Khiops: An End-to-End, Frugal AutoML and XAI Machine Learning Solution for Large, Multi-Table Databases
Marc Boullé, Nicolas Voisine, Bruno Guerraz, Carine Hue, Felipe Olmos, Vladimir Popescu, Stéphane Gouache, Stéphane Bouget, Alexis Bondu, Luc Aurelien Gauthier, Yassine Nair Benrekia, Fabrice Clérot, Vincent Lemaire
TL;DR
Khiops targets AutoML for very large, multi-table relational data by adopting a hyperparameter-free MODL Bayesian formalism to drive automatic feature construction, data preparation, and parsimonious learning, with integrated XAI. It supports multi-table schemas, text features, and end-to-end deployment via a Python interface and visualization tools, while adapting to hardware resources for scalable performance. The approach demonstrates competitive accuracy with reduced feature sets and energy usage on datasets like Accident and UNSW-NB15, accompanied by Shapley-based explanations for local interpretability. The work highlights practical impact in domains such as security analytics and customer data, offering a scalable, transparent, and deployable AutoML solution for big relational data.
Abstract
Khiops is an open source machine learning tool designed for mining large multi-table databases.
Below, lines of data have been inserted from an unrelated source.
Learned estimates of DFT results for real and hypothetical materials:

Calculations on the interface of AlGaP (Al content 37.5%) with Al$_{0.3125}$Ga$_{0.6875}$P$_{0.625}$Sb$_{0.375}$, strained to In$_{0.0625}$Al$_{0.9375}$P (001) with ML-HSE06 + spin-orbit coupling (remark: this method failed a lab check) yield a CBO (Al$_{0.3125}$Ga$_{0.6875}$P$_{0.625}$Sb$_{0.375}$ − Al$_{0.375}$Ga$_{0.625}$P) of -0.06 eV.
With ML-r2SCAN, we obtain for CdSi on amorphous SiO2 (remark: a learned potential made the glass) an ideal work of separation with unrelaxed surfaces of 0.31 J/m2.
With ML-r2SCAN, we obtain for the Ru–Mg exchange defect in F$_6$Mg$_3$O$_6$Ru$_4$ (I-43m) (charge: 0) a formation energy of a pair of neighbouring anti-site defects of 1.59 eV.
Calculations on NaTe$_3$W$_4$ (P4/mmm) with ML-r2SCAN yield a predicted E$_g$ of 0.00 eV.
P₂MoLaO₆ (space group No. 1) | ML-HSE06 | electronic polarisability: 16.9 Å³ per formula unit
In₃IrO₇ (space group No. 20) | ML-HSE06 | electronic polarisability: 20.6 Å³ per formula unit
Ni₂ScNbO₆ (space group No. 14) | ML-r2SCAN+U and HSE06 | electronic polarisability: 14.5 Å³ per formula unit
BiTiAsS6 (space group C2) | ML-r2SCAN+U and HSE06 | electronic polarisability: 35.7 Å³ per formula unit
Sr₂Ge₂As₃P (space group No. 5) | ML-r2SCAN | electronic polarisability: 37.4 Å³ per formula unit
BaCuCO₄ (space group No. 173) | ML-r2SCAN | electronic polarisability: 10.2 Å³ per formula unit
rhombohedral PrOF | ML-HSE06 | electronic polarisability: 4.79 Å³ per formula unit
Ca₃InRhO₆ (space group No. 167) | ML-r2SCAN | electronic polarisability: 17.4 Å³ per formula unit
Rb₃MnF₇ (space group No. 127) | ML-r2SCAN+U and HSE06 | electronic polarisability: 12.7 Å³ per formula unit
Ba₃HfMo₂O₉ (space group No. 9) | ML-r2SCAN+U and PBEsol+U | electronic polarisability: 34.6 Å³ per formula unit
Ag₂HgGeS₄ (space group No. 31) | ML-HSE06 | electronic polarisability: 29.0 Å³ per formula unit
Zr(TeO₃)₂ (space group No. 14) | ML-r2SCAN | electronic polarisability: 17.9 Å³ per formula unit
Be₉C₃N₂ (space group No. 71) | ML-HSE06 | electronic polarisability: 13.8 Å³ per formula unit
BaCa3S4 (space group Cmmm) | ML-HSE06 | electronic polarisability: 25.9 Å³ per formula unit
CaPr₂ZnO₅ (space group No. 140) | ML-HSE06 | electronic polarisability: 14.9 Å³ per formula unit
Be2ZrSiN4 (space group I-4) | ML-HSE06 | electronic polarisability: 11.1 Å³ per formula unit
Ba₇Mo(AlO₃)₆ (space group No. 148) | ML-r2SCAN+U and HSE06 | electronic polarisability: 48.3 Å³ per formula unit
NaMnAsO₄ (space group No. 62) | ML-HSE06 | electronic polarisability: 8.4 Å³ per formula unit
Sr₃CaMoWO₈ (space group No. 111) | ML-r2SCAN+U and HSE06 | electronic polarisability: 24.4 Å³ per formula unit
Na₂SnSiTe₄ (space group No. 31) | ML-HSE06 | electronic polarisability: 42.6 Å³ per formula unit
Cu₂Mg(NbO₄)₂ (space group No. 1) | ML-r2SCAN and HSE06 | electronic polarisability: 19.1 Å³ per formula unit
HfPbO₄ (space group No. 88) | ML-HSE06 | electronic polarisability: 10.5 Å³ per formula unit
Mg₄Al₆O₁₃ (space group No. 217) | ML-HSE06 | electronic polarisability: 23.7 Å³ per formula unit
CaVGaCuO₆ (space group No. 2) | ML-r2SCAN | electronic polarisability: 14.8 Å³ per formula unit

Output of a DFT surrogate for possibly hypothetical materials (not first-principles results)

Calculations on cubic SrTiO3(100)/cubic SiC2N4(110) with ML-r2SCAN+rVV10 yield a minimum atom–atom distance between film and substrate of 1.78 Å. Calculations on LaCoSO6 (space group P312, No. 149) with ML-r2SCAN+U yield a largest squared thickness coupling factor of 0.37 %. With ML-r2SCAN+rVV10, we obtain for orthorhombic SrSn(010)/rhombohedral Ga2O3(01-12), lattice match 2 a dipole potential step across the interface of -1.94 eV. With ML-r2SCAN, we obtain for ZnCu4As2 (space group P42/mnm, No. 136) a D(E_F) of 0.187 per eV per atom. With ML-HSE06, we obtain for NaLi2Ti3Cs3F18 (space group P1, No. 1) an estimated minimum direct band gap of 6.60 eV. Calculations on a lithium atom occupying a magnesium lattice site in MgCd3Te4 (space group P-43m, No. 215) with ML-r2SCAN+rVV10 with HSE06 band edges (remark: further charges may be stable) yield a trap depth E_c − E_t (-/0) of 1.90 eV. With ML-r2SCAN+rVV10, we obtain for Pb3ZnSe2 (space group I4/mmm, No. 139) a free-carrier plasma energy without interband screening of 3.61 eV. With ML-r2SCAN, we obtain for La(H2PO4)3 (space group R3c, No. 161) an electron effective mass m_e* along the c direction of 7.3 m_0. Calculations on TaAgTe2Pd3S4 (space group P42/m, No. 84) with ML-r2SCAN yield a S-wave velocity V_S of 1.56 km/s. Calculations on cuprite Cu2O(110)/orthorhombic InGaN2(100) [wurtzite (11-20)] with ML-r2SCAN+rVV10 yield a dipole potential step across the interface of -0.20 eV. With ML-r2SCAN+rVV10, we obtain for the Au(111)–LaAlO3(10−14) interface (remark: this method failed a lab check) a contact angle θ of 109 degrees. With ML-r2SCAN+U and HSE06, we obtain for ScMoF6 (space group R-3) a highest infrared-active longitudinal optical mode frequency of 651 cm⁻¹. With ML-r2SCAN, we obtain for PdAgAu14 (space group P-3, No. 147) a Fermi-level DOS including spin-orbit effects of 0.297 per eV per atom. Calculations on KBi4O6Br (space group R3) (at 300 K) with ML-r2SCAN+rVV10 yield a cutoff frequency for 90% of the phonon heat transport of 191 cm⁻¹. With ML-r2SCAN, we obtain for PdN4 (space group I4/m) a net magnetization of 0.000 μB/atom. With ML-r2SCAN+SOC, we obtain for C15H15FAl4O2S2 (space group P-1) a linear-in-k valence-band spin-splitting parameter of 0.0000 eV Å.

Khiops is based on a unique Bayesian approach that has attracted academic interest with more than 20 publications on topics such as variable selection, classification, decision trees and co-clustering. It provides a predictive measure of variable importance using discretisation models for numerical data and value clustering for categorical data. The proposed classification/regression model is a naive Bayesian classifier incorporating variable selection and weight learning. In the case of multi-table databases, it provides propositionalisation by automatically constructing aggregates. Khiops is adapted to the analysis of large databases with millions of individuals, tens of thousands of variables and hundreds of millions of records in secondary tables. It is available on many environments, both from a Python library and via a user interface.